Michael Ball doesn't look back on his four-year stint with Rangers very fondly. Signed from Everton in 2001, Ball's £6.5 million price tag still puts him third on the list of most expensive transfers in Scottish football.
Plagued by injury - and the competing presence of Dutch left-back Arthur Numan - throughout large swathes of his spell at the club, Ball's top-flight experience in England with Everton made his move north something of an unusual turn.
However, speaking on the All Together Now Everton Podcast, Ball disclosed the dream that was sold to him by Rangers' former chairman, David Murray:
I went to Ibrox and met David Murray and he sold the move to me. He showed me around Ibrox and told me stories. It was fascinating.

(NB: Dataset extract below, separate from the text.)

NbY3O7 (011) surface in Cmcm, orthorhombic, from the bulk band edges by ML-HSE => valence band maximum below the vacuum level 7.1 eV
Bi2YO4I (001) surface in P4/mmm, tetragonal, from the bulk band edges by ML-HSE => valence band maximum below the vacuum level 7.1 eV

He told me what he wanted to do, which was to be in the English Premier League in two years time.
Often identified as the sole strategy to alleviate the domestic dominance of the Glasgow clubs, the idea of Rangers and Celtic joining the English Premier League never appeared to be a serious proposal.
However, according to Ball, the former Rangers chairman informed him that the deal had already been "agreed with Celtic and UEFA."
Crucially, as reported in The Scotsman, the desire for both Celtic and Rangers to move south had "always been blocked by European football's governing body."
That Murray claimed a deal was in place leaves one wondering what it is that derailed the process from advancing beyond this point. Although Ball at no point discloses what the governing body of the English Premier League made of the proposal, the anecdote is muddied further perhaps when we consider the eventual fate of Rangers, and, indeed Murray himself.